Demand being strong, when another unit of their industrial building became available, the brewery quickly moved in, turning part of the space into a cooler capable of holding dozens of kegs for delivery to local restaurants. The remainder of the new space gave them the room they needed for a 6-head Meheen bottle filler. Although this is probably capable of filling more than thirty 650-mL bottles a minute, the small table-top bottle labeller really slows the process down, since each bottle has to be individually hand-inserted and removed.

Lounge

The open-air lounge. Casual dress encouraged.

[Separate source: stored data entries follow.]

Relaxed structures from a DFT study of Ir substituting for Al at the asymmetric 52.2° grain boundary (3 -4 0)/(2 -11 10) (Σ75) in CsCl-type IrAl

They can include metastable forms and reference structures, such as a clean host or a free molecule. Learned potentials proposed many of the starting structures, and made any amorphous part.

A form of the boundary (Al155Ir171), relaxed in r2SCAN:
326
Lattice="8.9808 0 -0.005 -2.9936 14.968 0.0081 -0.184 -3.8143 33.4881" pbc="T T T"
Ir 1.496 0.006 0.001
Ir 4.49 0 0
Al -0.01 12.876 0.307
Al 2.986 12.872 0.308
Al 5.977 12.874 0.309
Ir -1.509 10.777 0.59
Ir 1.487 10.773 0.589
Ir 4.478 10.774 0.595
Al -0.004 8.671 0.885
Al 2.992 8.673 0.887
Al 5.974 8.672 0.882
Ir 1.505 6.582 1.205
Ir 4.492 6.59 1.203
Ir 7.486 6.585 1.195
Al 0.015 4.49 1.506
Al 3.005 4.494 1.511
Al 5.998 4.497 1.507
Ir 1.512 2.393 1.779
Ir 4.501 2.394 1.776
Ir 7.496 2.385 1.77
Al -0.007 0.295 2.114
Al 3.005 0.297 2.115
Al 5.991 0.293 2.104
Ir -1.507 13.175 2.381
Ir 1.487 13.17 2.382
Ir 4.479 13.161 2.395
Al -0.02 11.073 2.682
Al 2.975 11.067 2.702
Al 5.97 11.067 2.697
Ir -1.52 8.964 2.943
Ir 1.495 8.963 2.956
Ir 4.476 8.967 2.979
Al 0.009 6.861 3.325
Al 2.999 6.877 3.37
Al 5.988 6.87 3.355
Ir 1.519 4.772 3.588
Ir 4.501 4.794 3.569
Ir 7.509 4.778 3.551
Al 0.04 2.68 3.886
Al 3.019 2.686 3.903
Al 6.013 2.686 3.859
Ir 1.505 0.589 4.163
Ir 4.514 0.603 4.176
Ir 7.477 0.591 4.175
Al -0.002 13.469 4.539
Al 2.955 13.476 4.518
Al 5.969 13.468 4.527
Ir -1.529 11.359 4.725
Ir 1.456 11.37 4.737
Ir 4.457 11.345 4.769
Al -0.038 9.234 4.964
Al 2.994 9.245 5.124
Al 5.928 9.247 5.098
Ir -1.493 7.159 5.352
Ir 1.499 7.153 5.389
Ir 4.492 7.182 5.428
Al 0.041 5.098 5.739
Al 3.011 5.094 5.758
Al 6.055 5.108 5.76
Ir 4.584 3.018 5.904
Ir 7.534 2.997 5.865
Ir 1.557 2.949 5.96
Al -0.036 0.837 6.298
Al 3.067 0.879 6.293
Ir -1.51 13.744 6.527
Ir 4.412 13.735 6.54
Al 6.008 0.956 6.609
Ir 1.516 13.809 6.596
Al 2.86 11.602 6.859
Al 5.994 11.719 6.855
Ir -1.469 9.493 6.974
Ir 1.336 9.483 6.984
Al -0.068 11.744 6.991
Ir 4.455 9.504 7.24
Ir 1.512 5.243 7.818
Ir 7.612 5.325 7.791
Ir 4.56 5.451 7.755
Al 2.847 7.422 7.838
Al 6.318 7.468 7.766
Al -0.065 3.034 7.991
Al 3.276 3.27 8.002
Ir 1.542 1.01 8.224
Ir 6.151 3.037 8.183
Ir 0.142 7.603 8.484
Al 8.561 -0.58 8.815
Ir 4.306 12.068 8.807
Ir 6.049 -0.335 8.905
Al 2.472 9.976 9.034
Al 6.114 10.367 9.033
Ir 1.447 12.38 8.97
Ir -0.328 10.324 9.146
Al 3.478 -0.244 9.185
Ir -1.428 12.957 9.266
Ir 4.763 7.591 9.648
Ir 1.646 3.08 9.831
Al 6.933 1.641 9.938
Ir 4.279 2.114 9.969
Al 5.686 4.679 10.022
Ir -0.876 3.83 10.179
Al 0.737 5.831 10.231
Ir 3.254 5.198 10.263
Ir 7.25 6.599 10.495
Ir 2.337 7.898 10.685
Al -0.072 8.542 10.808
Al 4.045 9.973 11.038
Al 2.974 12.8 11.033
Ir 6.472 9.227 11.072
Ir 1.454 10.705 11.205
Al -1.085 11.351 11.249
Ir 5.464 12.08 11.336
Al 0.954 -0.713 11.366
Ir 0.4 13.398 11.492
Ir 7.445 -0.125 11.626
Al 4.908 0.475 11.671
Al -0.062 1.998 11.797
Ir 2.375 1.334 11.869
Ir 6.309 2.701 12.109
Al 3.821 3.446 12.052
Ir 1.32 4.166 12.289
Al -1.19 4.865 12.372
Ir 5.323 5.507 12.477
Al 2.874 6.217 12.525
Ir 0.386 6.898 12.715
Al 6.874 7.532 12.81
Ir 4.399 8.261 12.877
Al 1.925 8.98 12.965
Ir -0.566 9.67 13.168
Al 5.911 10.399 13.192
Ir 3.428 11.093 13.299
Al 0.918 11.78 13.397
Ir -1.587 12.484 13.519
Al 4.901 13.172 13.521
Ir 5.393 -1.122 13.637
Al 2.89 -0.394 13.688
Ir 0.384 0.298 13.826
Al 6.878 0.983 13.875
Ir 4.386 1.684 14.047
Al 1.881 2.39 14.085
Ir -0.625 3.096 14.233
Al 5.845 3.806 14.317
Ir 3.36 4.491 14.451
Al 0.88 5.187 14.558
Ir 7.366 5.889 14.694
Al 4.866 6.587 14.751
Ir 2.389 7.287 14.88
Al -0.096 7.985 14.986
Ir 6.382 8.68 15.096
Al 3.9 9.379 15.133
Ir 1.416 10.078 15.303
Al -1.091 10.784 15.383
Ir 5.397 11.473 15.488
Al 2.902 12.17 15.551
Al 0.894 -1.389 15.738
Ir 0.399 12.872 15.67
Ir 7.378 -0.703 15.821
Al 4.883 -0.01 15.899
Ir 2.382 0.695 16.02
Al -0.104 1.39 16.097
Ir 6.382 2.089 16.216
Al 3.882 2.782 16.307
Ir 1.393 3.482 16.431
Al -1.096 4.168 16.519
Ir 5.383 4.885 16.633
Al 2.892 5.584 16.745
Ir 0.401 6.283 16.857
Al 6.88 7 16.971
Ir 4.391 7.686 17.059
Al 1.903 8.386 17.183
Ir -0.598 9.079 17.273
Al 5.889 9.778 17.392
Ir 3.402 10.473 17.47
Al 0.901 11.178 17.591
Ir -1.594 11.871 17.668
Ir 5.385 -1.704 17.819
Al 4.89 12.557 17.752
Al 2.883 -1.002 17.939
Ir 0.388 -0.305 18.002
Al 6.875 0.384 18.107
Ir 4.368 1.09 18.187
Al 1.884 1.789 18.357
Ir -0.598 2.488 18.394
Al 5.881 3.183 18.504
Ir 3.396 3.881 18.609
Al 0.919 4.581 18.739
Ir -1.582 5.279 18.796
Al 4.905 5.981 18.932
Ir 2.425 6.677 19.038
Al -0.061 7.362 19.173
Ir 6.41 8.072 19.256
Al 3.904 8.778 19.405
Ir 1.398 9.484 19.442
Al -1.093 10.185 19.614
Ir 5.4 10.87 19.664
Al 2.894 11.562 19.802
Ir 0.391 12.29 19.852
Al 0.883 -2.004 19.968
Ir 7.372 -1.316 19.971
Al 4.867 -0.612 20.093
Ir 2.356 0.075 20.19
Al -0.127 0.769 20.298
Ir 6.35 1.498 20.322
Al 3.86 2.188 20.525
Ir 1.385 2.907 20.613
Al -1.09 3.636 20.679
Ir 5.399 4.27 20.775
Al 2.91 4.951 20.965
Ir 0.462 5.661 21.013
Al 6.974 6.303 21.117
Ir 4.464 7.003 21.201
Al 1.963 7.722 21.437
Ir -0.524 8.467 21.381
Ir 3.409 9.834 21.621
Al 5.846 9.17 21.693
Al 0.876 10.693 21.818
Ir -1.661 11.293 21.863
Ir 5.385 -2.23 21.997
Al 4.83 11.881 22.123
Ir 0.321 -0.912 22.154
Al 6.87 -0.183 22.241
Ir 4.331 0.463 22.284
Ir -0.688 1.941 22.418
Al 2.811 -1.632 22.457
Al 1.739 1.195 22.452
Al 5.856 2.626 22.681
Ir 3.447 3.27 22.804
Ir -1.465 4.569 22.995
Ir 2.531 5.97 23.227
Al 5.048 5.337 23.259
Ir 6.66 7.338 23.311
Al 0.098 6.489 23.467
Ir 1.505 9.054 23.521
Al -1.148 9.527 23.552
Ir 4.138 8.088 23.659
Ir 1.021 3.577 23.842
Ir 7.213 -1.789 24.224
Ir 6.112 0.844 24.344
Al 2.306 11.412 24.304
Ir 4.337 -1.212 24.52
Al -0.33 0.801 24.457
Al 3.312 1.192 24.456
Ir -0.265 11.503 24.585
Ir 1.478 -0.9 24.682
Al -2.777 11.748 24.675
Ir 5.642 3.565 25.006
Ir -0.367 8.131 25.307
Ir 4.242 10.158 25.265
Al 2.508 7.898 25.487
Al 5.85 8.134 25.498
Al -0.533 3.7 25.723
Al 2.937 3.746 25.651
Ir 1.225 5.717 25.735
Ir -1.827 5.843 25.699
Ir 4.272 5.925 25.671
Ir 1.329 1.664 26.25
Al 5.852 -0.575 26.499
Ir 4.448 1.685 26.506
Ir 7.254 1.675 26.516
Al -0.209 -0.551 26.634
Al 2.924 -0.434 26.631
Ir 1.372 -2.567 26.95
Ir 4.269 -2.641 26.894
Al -0.224 10.212 26.88
Ir 7.295 -2.576 26.963
Al 2.718 10.289 27.196
Al 5.82 10.331 27.192
Ir 4.228 8.219 27.53
Ir 1.201 8.15 27.586
Ir -1.749 8.171 27.625
Al -0.27 6.06 27.729
Al 2.774 6.074 27.731
Al 5.743 6.07 27.751
Ir 1.292 3.986 28.062
Ir 4.286 4.015 28.101
Ir 7.277 4.009 28.137
Al -0.143 1.921 28.391
Al 2.791 1.923 28.366
Al 5.822 1.934 28.526
Ir 1.327 -0.177 28.72
Ir 4.328 -0.202 28.752
Ir 7.314 -0.191 28.765
Al -0.185 -2.3 28.962
Al 2.829 -2.308 28.971
Al 5.786 -2.301 28.951
Ir -1.692 10.577 29.315
Ir 1.27 10.565 29.314
Ir 4.279 10.579 29.327
Al -0.229 8.482 29.63
Al 2.766 8.482 29.587
Al 5.744 8.488 29.604
Ir -1.725 6.39 29.939
Ir 1.283 6.374 29.92
Ir 4.265 6.396 29.902
Al -0.203 4.299 30.135
Al 2.785 4.291 30.12
Al 5.775 4.307 30.165
Ir 1.309 2.201 30.511
Ir 4.289 2.205 30.534
Ir 7.304 2.204 30.547
Al -0.185 0.101 30.793
Al 2.809 0.101 30.787
Al 5.804 0.095 30.808
Ir 1.305 -1.993 31.094
Ir 4.298 -2.002 31.108
Ir 7.291 -2.007 31.108
Al -0.206 10.875 31.385
Al 2.779 10.871 31.374
Al 5.791 10.873 31.375
Ir -1.712 8.783 31.72
Ir 1.283 8.774 31.714
Ir 4.273 8.775 31.711
Al -0.214 6.671 31.983
Al 2.779 6.674 31.979
Al 5.769 6.678 31.984
Ir -1.702 4.583 32.295
Ir 1.292 4.578 32.287
Ir 4.279 4.586 32.284
Al -0.189 2.496 32.608
Al 2.792 2.495 32.603
Al 5.789 2.497 32.605
Ir 1.306 0.394 32.895
Ir 4.298 0.396 32.901
Ir 7.293 0.391 32.899
Al -0.193 -1.706 33.18
Al 2.798 -1.704 33.181
Al 5.794 -1.708 33.183
Ir 7.282 -3.806 33.481

A form of the boundary (Al155Ir171), relaxed in r2SCAN:
326
Lattice="8.9808 0 -0.004 -2.9936 14.968 0.0034 -0.2192 -3.919 33.4695" pbc="T T T"
Ir 1.496 0.006 0.001
Ir 4.49 0 0
Ir 7.47 -0.001 -0.004
Al -0.01 12.878 0.311
Al 2.987 12.875 0.313
Al 5.977 12.877 0.314
Ir -1.51 10.779 0.595
Ir 1.487 10.776 0.593
Ir 4.478 10.777 0.598
Al -0.005 8.674 0.887
Al 2.992 8.675 0.888
Al 5.973 8.675 0.882
Ir 1.505 6.579 1.205
Ir 4.492 6.59 1.197
Ir 7.486 6.587 1.193
Al 0.015 4.487 1.501
Al 3.005 4.491 1.505
Al 5.999 4.494 1.499
Ir 1.513 2.389 1.778
Ir 4.501 2.39 1.772
Ir 7.499 2.383 1.766
Al -0.004 0.295 2.119
Al 3.005 0.297 2.119
Al 5.992 0.293 2.108
Ir -1.507 13.178 2.389
Ir 1.487 13.173 2.387
Ir 4.48 13.163 2.4
Al -0.021 11.078 2.687
Al 2.977 11.071 2.709
Al 5.968 11.073 2.704
Ir -1.522 8.97 2.945
Ir 1.494 8.967 2.954
Ir 4.476 8.969 2.976
Al 0.007 6.859 3.314
Al 5.987 6.869 3.347
Al 2.999 6.875 3.358
Ir 7.508 4.777 3.542
Ir 1.519 4.764 3.585
Ir 4.502 4.792 3.558
Al 6.014 2.682 3.844
Al 0.042 2.677 3.882
Al 3.021 2.683 3.899
Ir 1.51 0.593 4.178
Ir 4.513 0.6 4.184
Ir 7.48 0.59 4.179
Al -0.002 13.477 4.547
Al 2.959 13.478 4.529
Al 5.971 13.478 4.539
Ir -1.531 11.376 4.739
Ir 1.453 11.374 4.741
Ir 4.46 11.353 4.777
Al -0.045 9.237 4.961
Al 2.991 9.247 5.112
Al 5.924 9.251 5.098
Ir -1.493 7.156 5.341
Ir 1.493 7.148 5.367
Ir 4.49 7.18 5.416
Al 0.035 5.097 5.73
Al 3.02 5.094 5.739
Al 6.054 5.108 5.748
Ir 4.594 3.014 5.887
Ir 7.529 2.997 5.85
Ir 1.564 2.947 5.968
Al -0.022 0.848 6.322
Al 3.077 0.889 6.333
Al 6.014 0.946 6.597
Ir 4.425 13.745 6.552
Ir -1.507 13.771 6.554
Ir 1.508 13.798 6.606
Al 2.857 11.603 6.868
Al 6.002 11.723 6.89
Ir -1.475 9.488 6.971
Ir 1.337 9.469 6.967
Al -0.069 11.737 6.999
Ir 4.453 9.515 7.211
Ir 4.564 5.442 7.74
Al 6.288 7.454 7.714
Ir 1.519 5.241 7.793
Ir 7.6 5.316 7.792
Al 2.845 7.414 7.797
Al -0.083 3.038 7.949
Al 3.273 3.291 7.967
Ir 6.15 3.018 8.171
Ir 1.593 1.125 8.332
Ir 0.125 7.588 8.468
Al 8.569 -0.599 8.81
Ir 4.302 12.079 8.816
Ir 6.018 -0.344 8.898
Al 2.39 9.955 9.038
Ir 1.429 12.364 8.994
Ir -0.352 10.304 9.146
Al 6.071 10.317 9.055
Al 3.465 -0.272 9.183
Ir -1.421 12.921 9.262
Ir 4.763 7.613 9.618
Al 6.942 1.61 9.912
Ir 4.23 2.133 9.933
Al 1.707 2.998 10.04
Al 5.697 4.625 10.013
Ir -0.814 3.77 10.145
Ir 3.232 5.097 10.245
Al 0.721 5.809 10.199
Ir 7.249 6.56 10.468
Ir 2.337 7.803 10.709
Ir 4.012 9.946 10.735
Al -0.059 8.501 10.793
Al 2.97 12.701 11.045
Ir 6.481 9.158 11.097
Ir 1.403 10.653 11.244
Al -1.1 11.306 11.257
Al 0.928 -0.779 11.362
Ir 5.477 12.067 11.352
Ir 0.383 13.358 11.495
Ir 7.415 -0.173 11.618
Al 4.893 0.426 11.618
Ir 2.335 1.229 11.853
Al -0.135 1.93 11.866
Ir 6.297 2.64 12.082
Al 3.813 3.371 12.062
Ir 1.299 4.068 12.256
Al -1.203 4.809 12.343
Ir 5.311 5.433 12.458
Al 2.864 6.141 12.514
Ir 0.37 6.817 12.698
Al 6.859 7.463 12.811
Ir 4.387 8.218 12.848
Al 1.919 8.917 12.962
Ir -0.583 9.609 13.166
Al 5.878 10.347 13.182
Ir 3.408 11.034 13.267
Al 0.896 11.733 13.409
Ir -1.6 12.437 13.525
Al 4.875 13.119 13.524
Ir 5.371 -1.161 13.626
Al 2.877 -0.453 13.701
Ir 0.368 0.241 13.825
Al 6.856 0.925 13.87
Ir 4.369 1.638 14.028
Al 1.864 2.324 14.081
Ir -0.642 3.042 14.229
Al 5.833 3.751 14.304
Ir 3.338 4.427 14.433
Al 0.865 5.124 14.546
Ir 7.356 5.827 14.682
Al 4.848 6.539 14.723
Ir 2.367 7.22 14.87
Al -0.111 7.922 14.973
Ir 6.37 8.621 15.088
Al 3.885 9.319 15.106
Ir 1.398 10.015 15.296
Al -1.105 10.725 15.372
Ir 5.382 11.414 15.478
Al 2.888 12.108 15.517
Al 0.88 -1.446 15.738
Ir 0.383 12.816 15.674
Ir 7.363 -0.756 15.812
Al 4.866 -0.064 15.889
Ir 2.369 0.642 16.017
Al -0.119 1.335 16.093
Ir 6.367 2.036 16.205
Al 3.865 2.728 16.298
Ir 1.378 3.426 16.427
Al -1.111 4.114 16.517
Ir 5.366 4.831 16.614
Al 2.877 5.527 16.735
Ir 0.387 6.223 16.856
Al 6.864 6.939 16.953
Ir 4.375 7.628 17.043
Al 1.888 8.326 17.172
Ir -0.614 9.018 17.265
Al 5.872 9.719 17.377
Ir 3.384 10.412 17.453
Al 0.887 11.117 17.581
Ir -1.61 11.809 17.658
Al 4.873 12.5 17.732
Ir 5.37 -1.763 17.796
Al 2.866 -1.055 17.953
Ir 0.371 -0.36 17.992
Al 6.858 0.329 18.098
Ir 4.355 1.039 18.174
Al 1.868 1.735 18.364
Ir -0.617 2.433 18.382
Al 5.864 3.132 18.497
Ir 3.386 3.834 18.6
Al 0.905 4.515 18.747
Ir -1.603 5.226 18.788
Al 4.888 5.93 18.924
Ir 2.415 6.626 19.037
Al -0.08 7.303 19.166
Ir 6.395 8.012 19.241
Al 3.89 8.73 19.389
Ir 1.384 9.415 19.442
Al -1.103 10.129 19.6
Ir 5.385 10.813 19.645
Al 2.877 11.506 19.769
Ir 0.383 12.214 19.844
Al 0.878 -2.065 19.946
Ir 7.353 -1.384 19.945
Al 4.857 -0.679 20.061
Ir 2.345 0.02 20.203
Al -0.125 0.706 20.288
Ir 6.336 1.445 20.304
Al 3.834 2.136 20.508
Ir 1.366 2.836 20.622
Al -1.106 3.591 20.659
Ir 5.383 4.236 20.772
Al 2.89 4.912 20.956
Ir 0.442 5.621 21.012
Al 6.957 6.245 21.127
Ir 4.455 6.986 21.214
Al 1.94 7.683 21.408
Ir -0.544 8.414 21.388
Al 5.888 9.124 21.604
Ir 3.419 9.824 21.617
Al 0.86 10.628 21.852
Ir -1.662 11.227 21.852
Ir 5.37 -2.305 21.975
Ir 0.276 -1.013 22.118
Al 4.825 11.833 22.108
Al 6.853 -0.252 22.213
Ir 4.35 0.401 22.226
Al 2.783 -1.648 22.425
Ir -0.728 1.895 22.373
Ir 1.741 1.107 22.735
Al 5.813 2.552 22.677
Ir 3.416 3.251 22.761
Ir -1.496 4.494 23.002
Ir 2.521 5.957 23.225
Al 5.032 5.245 23.271
Ir 6.567 7.284 23.325
Al 4.046 8.055 23.43
Al 0.057 6.429 23.457
Ir 1.523 8.921 23.537
Al -1.189 9.443 23.558
Ir 0.99 3.441 23.852
Ir 7.174 -1.867 24.208
Ir 6.105 0.749 24.324
Al 2.288 11.326 24.287
Al -0.318 0.737 24.415
Al 3.363 1.099 24.432
Ir 4.325 -1.31 24.476
Ir -0.265 11.398 24.572
Ir 1.451 -1.025 24.654
Al -2.816 11.653 24.66
Ir 5.628 3.466 25.002
Ir 4.16 9.929 25.138
Ir -0.397 8.036 25.299
Al 2.48 7.763 25.503
Al 5.836 8.015 25.521
Al 2.908 3.64 25.673
Ir 1.19 5.612 25.73
Ir -1.846 5.738 25.678
Ir 4.234 5.812 25.677
Al -0.535 3.6 25.756
Ir 1.301 1.539 26.259
Al 5.822 -0.683 26.471
Ir 4.416 1.585 26.503
Ir 7.229 1.565 26.499
Al -0.249 -0.67 26.58
Al 2.896 -0.549 26.602
Ir 1.328 -2.691 26.918
Ir 4.245 -2.745 26.864
Ir 7.26 -2.718 26.916
Al -0.261 10.108 26.873
Al 2.677 10.165 27.137
Al 5.776 10.206 27.148
Ir 4.189 8.106 27.502
Ir 1.16 8.04 27.583
Ir -1.776 8.057 27.62
Al -0.3 5.946 27.722
Al 2.733 5.96 27.731
Al 5.719 5.957 27.74
Ir 1.263 3.873 28.054
Ir 4.26 3.906 28.103
Ir 7.246 3.898 28.129
Al -0.171 1.803 28.372
Al 2.762 1.807 28.358
Al 5.798 1.816 28.509
Ir 1.293 -0.299 28.693
Ir 4.3 -0.321 28.729
Ir 7.284 -0.323 28.731
Al -0.218 -2.424 28.931
Al 2.794 -2.425 28.941
Al 5.755 -2.424 28.923
Ir -1.727 10.464 29.291
Ir 1.24 10.453 29.286
Ir 4.244 10.46 29.292
Al -0.261 8.372 29.626
Al 2.732 8.37 29.571
Al 5.712 8.377 29.588
Ir -1.755 6.277 29.928
Ir 1.251 6.261 29.912
Ir 4.234 6.29 29.885
Al -0.234 4.185 30.123
Al 2.755 4.179 30.112
Al 5.746 4.194 30.156
Ir 1.277 2.085 30.494
Ir 4.259 2.087 30.516
Ir 7.275 2.083 30.525
Al -0.215 -0.019 30.766
Al 2.777 -0.017 30.761
Al 5.774 -0.024 30.783
Ir 1.273 -2.109 31.07
Ir 4.266 -2.119 31.083
Ir 7.26 -2.124 31.081
Al -0.239 10.761 31.362
Al 2.748 10.757 31.351
Al 5.757 10.758 31.351
Ir -1.745 8.671 31.704
Ir 1.252 8.664 31.698
Ir 4.24 8.665 31.692
Al -0.246 6.559 31.971
Al 2.748 6.563 31.965
Al 5.738 6.567 31.969
Ir -1.733 4.467 32.277
Ir 1.261 4.464 32.273
Ir 4.248 4.475 32.265
Al -0.22 2.379 32.588
Al 2.762 2.379 32.582
Al 5.758 2.38 32.583
Ir 1.275 0.277 32.872
Ir 4.266 0.278 32.877
Ir 7.263 0.275 32.875
Al -0.224 -1.823 33.156
Al 2.766 -1.821 33.157
Al 5.763 -1.824 33.159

The tour finished, samples were quickly offered at the in-house bar, and gratefully accepted by this thirsty traveller. (Hence the lost notes.) Tofino’s flagship beers are a fairly mainstream blonde, a nice English-style pale ale (with the aforementioned caramel notes), and a snappy northwest-style IPA–de rigeur for this part of the world. They also had a coffee porter bottled–another clever addition to the lineup, since good strong coffee is a huge part of the West Coast lifestyle–but alas, none was on tap. Curiously, you can’t buy a single 650 mL bottle at the brewery–the minimum purchase is four bottles, which is more than my poor suitcase would hold for the flight home (unless I discarded all my clothes, a concept with which I briefly toyed). In any case, I left without a bottle of the coffee porter, but I did buy a logo t-shirt, since I do not have enough t-shirts with brewery logos.

The last phrase of the previous sentence is a complete lie.

Locals love the growlers

Locals love the growlers

In a nutshell, despite the added expense of having ingredients shipped from mainland to the Island, and then shipped to the far side of the Island, Tofino Brewery seems to be a rollicking success, buoyed by the strong support–and thirst–of the local population. At a glance, the brewery seems to be brewing close to capacity, and it will be interesting to see if this results in a further expansion–perhaps a larger brewhouse or more fermenters.

Well-made local beer, made in tune with local sensibilities. Now that was a well-thought-out business plan!